Along with Dr. Stanley Chyet, Dr. Ellenson co-edited Bits of Honey: Essays for Samson H. Levey (1993), and is the
author of the commentary entitled "How the Modern Prayerbook Evolved"
in the acclaimed Five Volume Series on the Jewish Prayerbook, Minhag
Ami My Peoples Prayerbook edited by Dr. Lawrence Hoffman.
He is currently completing a book tentatively entitled, For
the Sake of Heaven: Conversion, Identity, and the Politics of
Modern Jewish Orthodoxy, co-authored with Daniel Gordis. He is also
at work on another book-length collection of his essays.
He has written more than 200 articles and reviews in
diverse academic and religious journals and books, including The Hebrew
Union College Annual, The Journal of American Academy of Religion, Religious
Studies Review, The Year Book of the Leo Baeck Institute, Journal of
Religion, Modern Judaism, The Jewish Book Annual, The CCAR Journal,
Conservative Judaism, The Reconstructionist, and Tradition. His academic
lectures have been delivered at such institutions as Charles University
in Prague, Ben Gurion and Bar Ilan Universities in Israel, Haverford
College, Harvard, Yale, Brown, and the Jewish Theological Seminary.
Dr.
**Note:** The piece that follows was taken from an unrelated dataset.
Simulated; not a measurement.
{"formula": "Ba2Lu(BO3)2Cl", "space_group": "P2_1/m", "property": "electric field gradients and quadrupole couplings", "method": {"name": "r²SCAN", "program": "dft", "known_error": "In our tests on 74 crystals, 83 quadrupole couplings of various elements lay typically 10% from the measured ones, and within 25% four times in five, though small ones can be far off."}, "notes": ["The gradients are for atoms at rest. Vzz is the tensor's principal value of largest size. A coupling is the size of eQVzz/h, for the isotope's tabulated quadrupole moment Q (Stone, IAEA, INDC(NDS)-0833, 2021). A site's number counts its element's sites in the structure's order.", "Spin–orbit coupling is left out, which can move the gradients at and beside Lu. In our tests it moved some heavy elements' by next to nothing, and Bi's in Bi₂Se₃ by over half.", "The remaining notes are on the crystal's structure and ground state.", "The gap in r²SCAN is typically 20 to 30% too narrow, by our tests."], "caution": "Some of these results are doubtful; see the notes after them.", "values": {"sites": {"Ba1": {"Vzz_1e21_V_per_m2": -13.7, "asymmetry": 0.97, "isotope": "137Ba", "quadrupole_coupling_size_MHz": 78.2, "highest_NQR_line_MHz": 44.8}, "Ba2": {"Vzz_1e21_V_per_m2": -14.5, "asymmetry": 0.63, "isotope": "137Ba", "quadrupole_coupling_size_MHz": 83.0, "highest_NQR_line_MHz": 44.1}, "Lu": {"Vzz_1e21_V_per_m2": 6.76, "asymmetry": 0.11, "isotope": "175Lu", "quadrupole_coupling_size_MHz": 570, "highest_NQR_line_MHz": 122}, "B1": {"Vzz_1e21_V_per_m2": 2.67, "asymmetry": 0.13, "isotope": "11B", "quadrupole_coupling_size_MHz": 2.62, "highest_NQR_line_MHz": 1.31}, "B2": {"Vzz_1e21_V_per_m2": 2.6, "asymmetry": 0.17, "isotope": "11B", "quadrupole_coupling_size_MHz": 2.55, "highest_NQR_line_MHz": 1.28}, "O1": {"Vzz_1e21_V_per_m2": -5.35, "asymmetry": 0.66, "isotope": "17O", "quadrupole_coupling_size_MHz": 3.31, "highest_NQR_line_MHz": 0.927}, "O2": {"Vzz_1e21_V_per_m2": -6.13, "asymmetry": 0.69, "isotope": "17O", "quadrupole_coupling_size_MHz": 3.79, "highest_NQR_line_MHz": 1.06}, "O3": {"Vzz_1e21_V_per_m2": -5.23, "asymmetry": 0.91, "isotope": "17O", "quadrupole_coupling_size_MHz": 3.24, "highest_NQR_line_MHz": 0.868}, "O4": {"Vzz_1e21_V_per_m2": -4.95, "asymmetry": 0.87, "isotope": "17O", "quadrupole_coupling_size_MHz": 3.06, "highest_NQR_line_MHz": 0.828}, "Cl": {"Vzz_1e21_V_per_m2": -1.3, "asymmetry": 0.79, "Vzz_axis": "towards a neighbouring O", "isotope": "35Cl", "quadrupole_coupling_size_MHz": 2.57, "highest_NQR_line_MHz": 1.41}}}, "structure": {"cell": {"a": 6.388, "b": 5.271, "c": 11.229, "beta": 96.27}, "sites": [["Ba", "2e", 0.0903, 0.25, 0.2036], ["Ba", "2e", 0.3445, 0.25, 0.5771], ["Lu", "2e", 0.3488, 0.25, 0.9151], ["B", "2e", 0.6223, 0.25, 0.2707], ["B", "2e", 0.7902, 0.25, 0.9292], ["O", "2e", 0.4769, 0.25, 0.3521], ["O", "2e", 0.9952, 0.25, 0.9094], ["O", "4f", 0.2933, 0.5259, 0.7669], ["O", "4f", 0.3265, 0.5299, 0.064], ["Cl", "2e", 0.8522, 0.25, 0.5874]], "relaxed_in": "r²SCAN", "starting_structure": "a calculated one from the Materials Project"}, "ground_state": {"method": "r²SCAN", "program": "dft", "energy_above_hull_meV_per_atom": 0, "magnetic_order": "none"}, "notes_on_the_results": {"notes": ["By Löwdin's projections, Cl's p orbital along the axis of Vzz holds 1.84 electrons, and the two across it 1.82 each on average. These counts move charge from anions to cations, so they compare only between sites with like neighbours, and to about 0.03 electron. In our tests an imbalance of under 0.2 electron followed the gradient poorly.", "Where the asymmetry is near 1, Vzz's sign and axis say little."]}, "run_times": {"this_property": ["r²SCAN single point with electric field gradients (24 atoms, 108 k-points): 7 s on 16 vCPUs (AMD EPYC).", "r²SCAN single point (24 atoms, 108 k-points): 20 s on 16 vCPUs (Intel Xeon).", "Together these used 7.2 vCPU-minutes."]}}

Ellenson is a member of several professional and academic societies,
including the Association for Jewish Studies, the American Academy of
Religion, the Society for the Scientific Study of Religion, the Southern
California Board of Rabbis, and the Central Conference of American Rabbis.
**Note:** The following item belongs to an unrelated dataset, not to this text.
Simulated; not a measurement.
{"formula": "MnFe3P4", "space_group": "Pm", "property": "Bader charges", "method": {"name": "r²SCAN, with Bader's analysis of the density", "program": "our DFT code", "known_error": "In our tests on over 100 crystals, our DFT code's and VASP's mean charges of an element differed by 0.01 e in the median, and by about 0.3 e at most, in perchlorates, where our DFT code's match a calculation with all the electrons."}, "notes": ["A Bader charge is not an oxidation state: in a salt it's usually smaller, and in an alloy it also counts how the atoms share the space.", "Our own script averages the atoms' charges, and gives any maximum of the density on a bond between two like atoms of a non-metal or metalloid to those atoms.", "Electrons between the atoms, as in an electride, count as an atom's unless the density has a maximum there.", "The remaining notes are on the crystal's structure and ground state.", "r²SCAN puts the magnetic metals Cr, Fe and Co too low in energy beside many of their compounds, so one that has been made can seem unstable, most of all where that element is among its competing phases.", "r²SCAN can give a metal moments that are too large, or that the real one lacks, and can choose the wrong order."], "values": {"mean_charges_e": {"Mn": 0.7, "Fe": 0.41, "P": -0.48}, "mean_basin_volumes_Å3": {"Mn": 9.1, "Fe": 9.4, "P": 13.7}}, "structure": {"cell": {"a": 5.172, "b": 3.095, "c": 5.765, "beta": 90.12}, "sites": [["Mn", "1a", 0, 0, 0], ["Fe", "1a", 0.4982, 0, 0.0988], ["Fe", "1b", 0.4961, 0.5, 0.5024], ["Fe", "1b", 0.9963, 0.5, 0.6019], ["P", "1a", 0.1919, 0, 0.3703], ["P", "1a", 0.686, 0, 0.7291], ["P", "1b", 0.3109, 0.5, 0.8674], ["P", "1b", 0.802, 0.5, 0.2345]], "relaxed_in": "r²SCAN", "starting_structure": "a calculated one from the Open Quantum Materials Database"}, "ground_state": {"method": "r²SCAN", "program": "our DFT code", "energy_above_hull_meV_per_atom": 23, "magnetic_order": "antiferromagnetic"}, "run_times": {"this_property": ["Our DFT code, r²SCAN single point with Bader charges (16 atoms, 462 k-points, spin-polarised): 53 s on 16 vCPUs (AMD EPYC)."]}}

He has served as a pulpit rabbi in Port Washington, New York, and Keene,
New Hampshire, and has worked at several summer camps of the Reform
and Conservative movements.
Born in Brookline, Mass., in 1947, Dr. Ellenson was raised in Newport
News, Virginia. He is married to Rabbi Jacqueline Koch Ellenson, ordained
at HUC-JIR in New York in 1983 and Chaplain at the Harvard-Westlake
School in Los Angeles. They are the parents of Ruth (married to Robert
Guffey Ellenson), Micah, Hannah, Naomi, and Raphael.